The Kenya Revenue Authority (KRA) has postponed the implementation of the Excisable Goods Management System (EGMS) through a joint statement issued by the commissioner of domestic taxes and the chairman of the Water Bottlers Association of Kenya (WBAK) on July 31.
According to Deloitte East Africa, this postponement will enable further discussions to be carried out among the relevant stakeholders so that all their objectives are addressed exhaustively.
“EGMS Regulations will be instrumental in promoting accountability for excise duty, improving revenue collections and combating illicit trade.
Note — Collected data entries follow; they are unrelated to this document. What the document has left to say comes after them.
Rough figures, taken from calculations and perturbed at random

{"formula": "monoclinic HfO2", "sg": "P2_1/c", "case": "complex formed by Sn replacing Hf and Y replacing Hf", "xc": "approximate HSE06", "transition level above valence band (-1/-3) [eV]": 5.17}
{"formula": "4H-SiC", "case": "complex formed by B replacing C and a vacancy on the Si sublattice", "xc": "approximate HSE06", "remark": "B_C–v_Si(0) can rearrange into a lower defect; B_C–v_Si(-1) can rearrange into a lower defect; B_C–v_Si can rearrange into a lower defect", "transition level above valence band (0/-1) [eV]": 0.94}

Machine-learning estimates, not calculations

## Hf (0001)/HfTe3 (001) junction
ML-predicted r2SCAN+rVV10 results
work of separation W_sep: 2.4 J m⁻²

## HoN (100)/LiBr (100) junction
ML-predicted r2SCAN+rVV10 results
work of separation W_sep: 0.4 J m⁻²

## Pa-3 PtP2(100) on P4/nmm PrOI(001)
ML-predicted r2SCAN+rVV10 results
work of separation W_sep: 0.4 J m⁻²

## monoclinic MoTe2 (001)/Ta2N (11-2-1) junction
ML-predicted r2SCAN+rVV10 results
work of separation W_sep: 1.3 J m⁻²

## Ru5Si3 (010)/Ba3SnO (110) junction
ML-predicted r2SCAN+rVV10 results
work of separation W_sep: 1.8 J m⁻²

## Cu3NbSe4 (110)/NaCl (110) junction
ML-predicted r2SCAN+rVV10 results
work of separation W_sep: 0.6 J m⁻²

## TaRu (111)/TiW (110) [bcc (110)] junction
ML-predicted r2SCAN+rVV10 results
work of separation W_sep: 4.9 J m⁻²

## Ti2AlN (0001)/RbYS2 (0001) junction
ML-predicted r2SCAN+rVV10 results
remark: this method failed a lab check: work of separation
work of separation W_sep: 0.27 J m⁻²

## Nb (110)/VRh3 (111) junction
ML-predicted r2SCAN+rVV10 results
work of separation W_sep: 5.01 J m⁻²

## Rb2P3 (111)/cubic CdS (100) junction
ML-predicted r2SCAN+rVV10 results
work of separation W_sep: 0.64 J m⁻²

## Pnma Ir3Si4(100) on P6322 Ni3N(10-11)
ML-predicted r2SCAN+rVV10 results
work of separation W_sep: 4.39 J m⁻²

## Sc5Ge3 (10-10)/Re (10-10) junction
ML-predicted r2SCAN+rVV10 results
work of separation W_sep: 3.98 J m⁻²

## SrPd2 (110)/NiAl (110) junction
ML-predicted r2SCAN+rVV10 results
work of separation W_sep: 2.78 J m⁻²

## PdS2 (001)/CaCN2 (01-12) junction
ML-predicted r2SCAN+rVV10 results
work of separation W_sep: 0.4 J m⁻²

## R-3m PdCoO2(01-12) on P42/mnm IrO2(100)
ML-predicted r2SCAN+rVV10 results
work of separation W_sep: 2.08 J m⁻²

## Nb (110)/BaAg5 (11-21) junction
ML-predicted r2SCAN+rVV10 results
work of separation W_sep: 2.34 J m⁻²

## Pnma Ni3B(010) on Fm-3m YH2(110)
ML-predicted r2SCAN+rVV10 results
work of separation W_sep: 2.9 J m⁻²

## TaNi2 (110)/Bi2O2Te (101) junction
ML-predicted r2SCAN+rVV10 results
remark: this method failed a lab check: work of separation
work of separation W_sep: 2.02 J m⁻²

## Ti3Se4 (10-10)/CdZnTe2 (112) [zincblende (110)] junction
ML-predicted r2SCAN+rVV10 results
remark: this method failed a lab check: work of separation
work of separation W_sep: 0.69 J m⁻²

## Ir2Si (001)/LiF (100) junction
ML-predicted r2SCAN+rVV10 results
remark: this method failed a lab check: work of separation
work of separation W_sep: 0.33 J m⁻²

## Cmcm Sr3Sn2O7(100) on P-43m Cu3VSe4(100)
ML-predicted r2SCAN+rVV10 results
work of separation W_sep: 0.95 J m⁻²

## Ir (111)/PtSi (011) interface
ML-predicted r2SCAN+rVV10 results
remark: this method has passed no lab check, and failed one on pairs that react
work of separation W_sep: 3.58 J m⁻²

## Ir (001)/HfN (110) interface
ML-predicted r2SCAN+rVV10 results
remark: this method has passed no lab check, and failed one on pairs that react
work of separation W_sep: 5.27 J m⁻²

## Cu (110)/TiAl3 (101) junction
ML-predicted r2SCAN+rVV10 results
work of separation W_sep: 3.68 J m⁻²

## Ti5Si4 (101)/CdAs2O6 (10-10) junction
ML-predicted r2SCAN+rVV10 results
remark: this method failed a lab check: work of separation
work of separation W_sep: 3.96 J m⁻²

## LaMg (110)/Gd2BiO2 (001) junction
ML-predicted r2SCAN+rVV10 results
work of separation W_sep: 2.39 J m⁻²

## P4/nmm InBi(001) on R-3m RbSmS2(0001)
ML-predicted r2SCAN+rVV10 results
remark: this method failed a lab check: work of separation
work of separation W_sep: 0.21 J m⁻²

## Cu(111) on C(110) (diamond structure)
ML-predicted r2SCAN+rVV10 results
remark: this method failed its lab check
work of separation W_sep: 3.19 J m⁻²

## MoN (10-10)/cubic C (100) junction
ML-predicted r2SCAN+rVV10 results
remark: this method failed a lab check: work of separation
work of separation W_sep: 5.83 J m⁻²

## Y2BiO2 (001)/MoO3 (100) junction
ML-predicted r2SCAN+rVV10 results
remark: this method failed a lab check: work of separation
work of separation W_sep: 3.39 J m⁻²

## ZrB12 (100)/Nb3Al2C (100) junction
ML-predicted r2SCAN+rVV10 results
work of separation W_sep: 4.64 J m⁻²

## MoN (10-10)/ZrSiS (001) junction
ML-predicted r2SCAN+rVV10 results
work of separation W_sep: 0.98 J m⁻²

However, the goals of the EGMS will be better achieved where the Government and relevant stakeholders are in sync in terms of how the EGMS should be implemented,” says Deloitte.
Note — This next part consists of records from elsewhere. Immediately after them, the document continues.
All values below are estimates from a machine-learned model of what the named method would give, not calculations or measurements. Some random noise has been added.

Going by surrogate HSE06, the pairing energy for neutral pair from neutral constituents (positive means attraction) for Ga_Si-Bᵢ in zinc-blende SiGe (F4̄3m, #216, ordered alloy) should be about 1.04 eV.
As for a Sc–Pt defect pair (Scᵢ–Ptᵢ) in cubic Sc₂O₃ (Ia3̄), the binding energy (neutral pair from neutral constituents, positive means attraction) with surrogate HSE06 comes out at about 1.3 eV.
In the case of a pair made of interstitial iron and a magnesium-for-germanium substitution in zinc-blende Si0.5Ge0.5 (an ordered alloy), the binding energy (positive if they attract) (between neutral defects) from surrogate HSE06 is 1.89 eV.
The predicted segregation energy (minimum dopant energy over interface sites minus its energy within the semiconductor) for a substitutional Sb atom located at the Si(111)/CuAl (relaxed from COD 9017528) boundary (remark: an idealized interface), using surrogate r²SCAN, is -0.40 eV.
The surrogate HSE06 result for the binding energy (positive if they attract) (between neutral defects) of Al on Ge's site next to interstitial Nb in diamond-cubic Ge (Fd-3m) is 1.3 eV.
Using surrogate HSE06, we find that the interstitial detachment energy (cost of moving the added interstitial far from the cluster, all species neutral) for an extra Pt atom between lattice sites attached to a vacant site bordered by two As in substitutional positions in diamond cubic Si (Fd-3m) is 3.65 eV.
With exchange and correlation described by surrogate HSE06, the complex binding energy (neutral pair from neutral constituents, positive = bound) for a vacancy–F defect pair (Va(Al)–F(i)) in rhombohedral LaAlO3 is 1.7 eV.
For reference, the surrogate HSE06 overall cluster binding energy (all species neutral, positive when more stable than the fully separated parts) for a vacancy with one Si and three Se on neighbouring lattice sites in diamond-cubic germanium (Fd-3m, No. 227) is 6.3 eV.
Density functional theory with surrogate HSE06 puts the E$_b$ for neutral pair from neutral constituents (positive = bound) for the Al-vacancy pair (Al$_{\mathrm{i}}$–V$_{\mathrm{Si}}$) in zinc-blende SiGe (atomically ordered alloy) at 4.98 eV.
Surrogate HSE06 puts the E_b (neutral pair from neutral constituents, > 0 is attractive) for S_{i}-Ta_{i} in Ge (germanium) at about 0.9 eV.
For the relaxed separation energy per unit area for the Re(0001)/ZrO2(-111) (baddeleyite structure) interface after the addition of C at a coverage of 2/3 ML (remark: not checked against measurements), the surrogate r²SCAN value is 0.60 J/m^2.
Going by surrogate HSE06, the pair binding strength (energy by which the neutral pair lies below its separate neutral constituents) for the nearest-neighbour configuration of the Sb_S substitutional defect and a single W adatom in single-layer WS2 should be about 1.5 eV.
Checked the surrogate r²SCAN work of separation after relaxation for Cr(110) deposited over an amount of F equivalent to 0.36 ML on HfO2(-111) (baddeleyite structure) (remark: not checked against measurements) and got 1.1 J/m^2.
The short answer is that the surrogate r2SCAN+rVV10 work of separation for Be(0001) on MgF2(101) (rutile type) with 8.9 atoms/nm² of C trapped beneath the film (remark: this method failed a lab check: a work of adhesion's change between two substrates) is 1.1 J/m^2.
Turning to Ga(010) on WSi2(101) (molybdenum disilicide type) with O at 1.00 monolayer coverage between them (remark: not checked against measurements), the surrogate r²SCAN work of separation (relaxed, with the impurity staying on whichever surface gives the lower energy) amounts to 1.22 J/m^2.
Density functional theory with surrogate r²SCAN puts the dopant segregation energy (best interface site relative to the semiconductor interior, negative if the interface is preferred) for an interface between Er and Si(110) containing Mg on the Si sublattice (remark: an idealized interface) at about -4.6 eV.
For the interstitial-to-cluster binding energy for Mn at an interstitial site trapped by the SeV cluster in Si-I (remark: all defects neutral), the surrogate HSE06 value is 3.2 eV.
For Mo at an interstitial site at the Si(110) face beneath a layer of Sr5Ge3 (remark: an idealized interface), the bulk-to-interface segregation energy expected from surrogate r²SCAN is -1.9 eV.

Estimated by a model fitted to DFT

## TaN(10-10) (P-62m)/ferroelectric orthorhombic ZrO2(110) junction
estimated r2SCAN+rVV10 results
remark: this method failed a lab check: work of separation
work of separation: 3.49 J/m²

## Cu(001) coating on SrMoO3(110)
estimated r2SCAN+rVV10 results
remark: this method has passed no lab check, and failed one on pairs that react
work of separation: 1.46 J/m²

## Pm-3m CuAu3(100) on Pbca PdSe2(001)
estimated r2SCAN+rVV10 results
remark: this method failed a lab check: work of separation
work of separation: 1.5 J/m²

## tetragonal BaNb4O6(001)/orthorhombic CuTe(001) junction
estimated r2SCAN+rVV10 results
work of separation: 0.86 J/m²

## cubic Fe(110)/rock-salt CdO(100) junction
estimated r2SCAN+rVV10 results
remark: this method failed a lab check: work of separation
work of separation: 1.94 J/m²

## orthorhombic YGe(001)/tetragonal MgSiAs2(110) junction
estimated r2SCAN+rVV10 results
remark: this method failed a lab check: work of separation
work of separation: 1.46 J/m²

## face-centered cubic Ag(111)/hexagonal perovskite Ba5Ta4O15(0001) junction
estimated r2SCAN+rVV10 results
remark: this method failed a lab check: work of separation
work of separation: 0.55 J/m²

## cubic Xe(100)/perovskite KMgH3(110) junction
estimated r2SCAN+rVV10 results
work of separation: 0.17 J/m²

## hexagonal Ru(10-10)/trigonal CaMg2As2(10-11) junction
estimated r2SCAN+rVV10 results
remark: this method failed a lab check: work of separation
work of separation: 2.05 J/m²

## trigonal SrMg2Bi2(0001)/monoclinic As2Te3(001) junction
estimated r2SCAN+rVV10 results
work of separation: 0.47 J/m²

## trigonal PtSe2(0001)/cubic NbN(100) junction
estimated r2SCAN+rVV10 results
work of separation: 1.21 J/m²

## R3m NiS(11-20) on P4132 Mo3Al2C(110)
estimated r2SCAN+rVV10 results
work of separation: 3.28 J/m²

## cubic Cu3Au(100)/monoclinic CoGe(100) junction
estimated r2SCAN+rVV10 results
work of separation: 2.91 J/m²

## hexagonal Ti(0001)/cubic MgAg(110) junction
estimated r2SCAN+rVV10 results
work of separation: 2.84 J/m²

## Zr(0001) coating on Nb2O5(111)
estimated r2SCAN+rVV10 results
remark: this method failed a lab check: a work of adhesion's change between two substrates
work of separation: 3.62 J/m²

## tetragonal V8N(110)/cubic TbHg(110) junction
estimated r2SCAN+rVV10 results
work of separation: 3.13 J/m²

## Ag(001) coating on corundum-type In2O3(01−12)
estimated r2SCAN+rVV10 results
remark: this method failed a lab check: a work of adhesion's change between two substrates
work of separation: 1.29 J/m²

## β-WP2(010)/tetragonal YB4(110) junction
estimated r2SCAN+rVV10 results
work of separation: 2.47 J/m²

## I4/mmm In(001) on P3121 GeO2(01-11)
estimated r2SCAN+rVV10 results
remark: this method failed a lab check: work of separation
work of separation: 1.94 J/m²

## cubic V3Si(100)/TaN(10-10) (P-6m2) junction
estimated r2SCAN+rVV10 results
work of separation: 2.93 J/m²

## orthorhombic Fe3C(010)/orthorhombic InPO4(010) junction
estimated r2SCAN+rVV10 results
remark: this method failed a lab check: work of separation
work of separation: 1.88 J/m²

## cubic ScAl3(111)/orthorhombic CrB(010) junction
estimated r2SCAN+rVV10 results
work of separation: 4.03 J/m²

## orthorhombic Cr3C2(001)/tetragonal V8N(110) junction
estimated r2SCAN+rVV10 results
work of separation: 5.16 J/m²

## bcc Na(110)/monoclinic AlWO4(20-1) junction
estimated r2SCAN+rVV10 results
remark: this method failed a lab check: work of separation
work of separation: 1.66 J/m²

## hexagonal HfB2(0001)/tetragonal Nb4O5(100) junction
estimated r2SCAN+rVV10 results
work of separation: 3.99 J/m²

## hexagonal Mo2GaC(0001)/cubic Pd16S7(110) junction
estimated r2SCAN+rVV10 results
work of separation: 3.93 J/m²

## Hf(0001) on In2O3(11−20) (corundum structure)
estimated r2SCAN+rVV10 results
remark: this method failed a lab check: a work of adhesion's change between two substrates
work of separation: 4.79 J/m²

## cubic Si(100)/orthorhombic Sr3P4(110) junction
estimated r2SCAN+rVV10 results
work of separation: 1.51 J/m²

## cubic HoTl(100)/cubic Yb(111) junction
estimated r2SCAN+rVV10 results
work of separation: 2 J/m²

## orthorhombic TaNi3(100)/cubic La(100) junction
estimated r2SCAN+rVV10 results
work of separation: 3.2 J/m²

## Na(110) coating on polar orthorhombic hafnia-type HfO2(100)
estimated r2SCAN+rVV10 results
remark: this method failed a lab check: a work of adhesion's change between two substrates
work of separation: 0.9 J/m²

## orthorhombic MgTe2O5(001)/cubic CdS(110) junction
estimated r2SCAN+rVV10 results
work of separation: 0.42 J/m²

The EGMS regulations are expected to increase the capital expenditure and operating costs for the manufacturers of water and juice and this could affect them if the regulations are not properly executed.
The Background
The implementation was supposed to begin on August 1. The Authority had planned to implement EGMS in two phases where the first took effect in 2013 while the second was supposed to take effect on November 1 this year but was invalidated by the High Court over inadequate public participation on March 12, 2018.
The matter was then taken to the Court of Appeal which stayed the verdict of the High Court until the hearing and determination of the appeals before it.
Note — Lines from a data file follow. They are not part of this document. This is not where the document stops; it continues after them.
Calculated results with some random noise added

When a vacancy of Al next to interstitial H in rhombohedral LaAlO3 (space group R-3c) is calculated with approximate hybrid DFT (HSE06) (remark: the host may rearrange around v_Al–H_i(+2); the host may rearrange around v_Al(+1)), the binding energy (positive if they attract) (v_Al(+1) + H_i(+1) → v_Al–H_i(+2)) is 1.68 eV.
We ran approximate hybrid DFT (HSE06) on a C-for-O substitution complexed with a C-for-O substitution in α-Al2O3 (space group No. 167) (remark: C_O–C_O(+4) may not be converged; the host may rearrange around C_O–C_O(+4); a level of C_O–C_O may be missing) and found that its binding energy (positive if they attract) (C_O(+2) + C_O(+2) → C_O–C_O(+4)) is 3.04 eV.
We ran approximate hybrid DFT (HSE06) on an O-site vacancy complexed with an O-site vacancy in monoclinic HfO2 (space group No. 14) and found that its binding energy (positive if they attract) (v_O(-1) + v_O(-1) → v_O–v_O(-2)) is 0.52 eV.
When a Sn-for-Ga substitution complexed with a Ca-for-Ga substitution in GaN is calculated with approximate hybrid DFT (HSE06), the binding energy (positive if they attract) (Ca_Ga(-1) + Sn_Ga(+1) → Ca_Ga–Sn_Ga(0)) is 0.34 eV.
We ran approximate hybrid DFT (HSE06) on a Te-site vacancy complexed with an As-for-Te substitution in CdTe (remark: the host may rearrange around As_Te–v_Te(-1)) and found that its binding energy (positive if they attract) (As_Te(-1) + v_Te(0) → As_Te–v_Te(-1)) is -0.17 eV.
We ran approximate hybrid DFT (HSE06) on Li at an interstitial site complexed with a Sn-for-Si substitution in α-quartz SiO2 (space group No. 154) and found that its binding energy (positive if they attract) (Sn_Si(0) + Li_i(+1) → Sn_Si–Li_i(+1)) is 0.08 eV.
We ran approximate hybrid DFT (HSE06) on Be hopping between interstitial positions in GaAs (q=+2) and found that its migration barrier (in all three dimensions) is 0.43 eV.
When H at an interstitial site complexed with a Mg-for-Si substitution in 4H-SiC is calculated with approximate hybrid DFT (HSE06), the transition level above valence band (0/-1) is 0.39 eV.
When Al on Si's site next to Pt on Si's site in diamond cubic Si (space group Fd-3m) is calculated with approximate hybrid DFT (HSE06), the binding energy (positive if they attract) (between neutral defects) is 1.22 eV.
When an O-site vacancy complexed with a Ga-for-Ge substitution in rutile GeO2 (space group No. 136) is calculated with approximate hybrid DFT (HSE06), the binding energy (positive if they attract) (Ga_Ge(-1) + v_O(+2) → Ga_Ge–v_O(+1)) is 1.14 eV.
We ran approximate hybrid DFT (HSE06) on Ge on Zr's site next to Y on Zr's site in monoclinic ZrO2 (space group P21/c) and found that its transition level above valence band (-1/-3) is 3.81 eV.
When a N-for-O substitution complexed with an Al-for-Zr substitution in ordered Hf0.5Zr0.5O2 (space group No. 7) (compositionally ordered alloy) is calculated with approximate hybrid DFT (HSE06) (remark: the host may rearrange around Al_Zr–N_O(+4)), the transition level above valence band (+4/+3) is 1.23 eV.
We ran approximate hybrid DFT (HSE06) on Cl on O's site next to S on O's site in beta-Ga2O3 (space group C2/m) and found that its binding energy (positive if they attract) (Cl_O(+1) + S_O(+2) → Cl_O–S_O(+3)) is -0.36 eV.
We ran approximate hybrid DFT (HSE06) on F at an interstitial site complexed with F at an interstitial site in zinc-blende Si0.5Ge0.5 (compositionally ordered alloy) (remark: F_i–F_i(0) can rearrange into a lower defect; at or just beyond a band edge in HSE06) and found that its transition level above valence band (0/-2) is 1.13 eV.
When an O-site vacancy complexed with a Zn-for-In substitution in bixbyite In2O3 is calculated with approximate hybrid DFT (HSE06), the binding energy (positive if they attract) (Fermi level at mid-gap) is 1.02 eV.
We ran approximate hybrid DFT (HSE06) on an In-site vacancy complexed with a Hf-for-In substitution in ZnGaInO4 (space group No. 10) (compositionally ordered alloy) (remark: Hf_In–v_In can rearrange into a lower defect) and found that its binding energy (positive if they attract) (Hf_In(+1) + v_In(-2) → Hf_In–v_In(-1)) is 0.96 eV.
We ran approximate hybrid DFT (HSE06) on Al on B's site next to Mg on B's site in h-BN (space group P63/mmc) (remark: Al_B–Mg_B(+1) has rearranged away from the named sites; Al_B–Mg_B(0) has rearranged away from the named sites) and found that its transition level above valence band (+1/0) is 0.67 eV.
We ran approximate hybrid DFT (HSE06) on a Zr-for-Al substitution complexed with a Mg-for-Al substitution in AlN and found that its binding energy (positive if they attract) (Mg_Al(-1) + Zr_Al(+1) → Mg_Al–Zr_Al(0)) is 0.5 eV.
When a N-for-O substitution complexed with a N-for-O substitution in anatase TiO2 (space group No. 141) is calculated with approximate hybrid DFT (HSE06) (remark: N_O–N_O(+8) has rearranged away from the named sites; N_O–N_O(+8) may not be converged; a level of N_O–N_O may be missing), the binding energy (positive if they attract) (N_O(+4) + N_O(+4) → N_O–N_O(+8)) is 0.25 eV.
When an O-site vacancy complexed with a N-for-O substitution in hexagonal La2O3 (space group No. 164) is calculated with approximate hybrid DFT (HSE06) (remark: the host may rearrange around N_O–v_O(+8); N_O–v_O(+8) may not be converged; N_O–v_O(+7) has rearranged away from the named sites; N_O–v_O(+7) may not be converged; a level of N_O–v_O may be missing), the transition level below conduction band (+8/+7) is 4.92 eV.
When a Li-for-Be substitution complexed with a B-for-Be substitution in bromellite (BeO) is calculated with approximate hybrid DFT (HSE06) (remark: B_Be–Li_Be(-6) can rearrange into a lower defect; some electrons of B_Be–Li_Be(-6) may be the host's own; B_Be–Li_Be(-6) may not be converged; B_Be(-4) can rearrange into a lower defect; B_Be(-4) may not be converged), the binding energy (positive if they attract) (Fermi level at the conduction band's bottom) is -1.63 eV.
We ran approximate hybrid DFT (HSE06) on Al on Si's site next to Al on Si's site in HfSiO4 (space group I41/amd) (remark: the host may rearrange around Al_Si–Al_Si(+1)) and found that its binding energy (positive if they attract) (Al_Si(0) + Al_Si(+1) → Al_Si–Al_Si(+1)) is 0.87 eV.
We ran approximate hybrid DFT (HSE06) on Na on Zn's site next to Na on Zn's site in wurtzite ZnO (space group P63mc) and found that its transition level above valence band (-1/-2) is 0.96 eV.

The National Assembly also termed the EGMS regulations as null and void on July 26, 2018, because the house did not approve them.
The EGMS regulations were introduced through Legal Notice 53/2017effective March 30, 2017. These regulations changed the pricing “of excise stamps from a fixed price of Sh1.50 per stamp to different prices for different types of excisable goods.”
Stamps on mineral water and juices are charged Sh0.50 and Sh0.60 respectively.
Deloitte recommends: “In the absence of guidelines from KRA on the implementation of EGMS on other excisable goods such as cosmetics and food supplements, it would be useful for the manufacturers of these products to familiarise themselves with the Regulations and plan ahead accordingly.”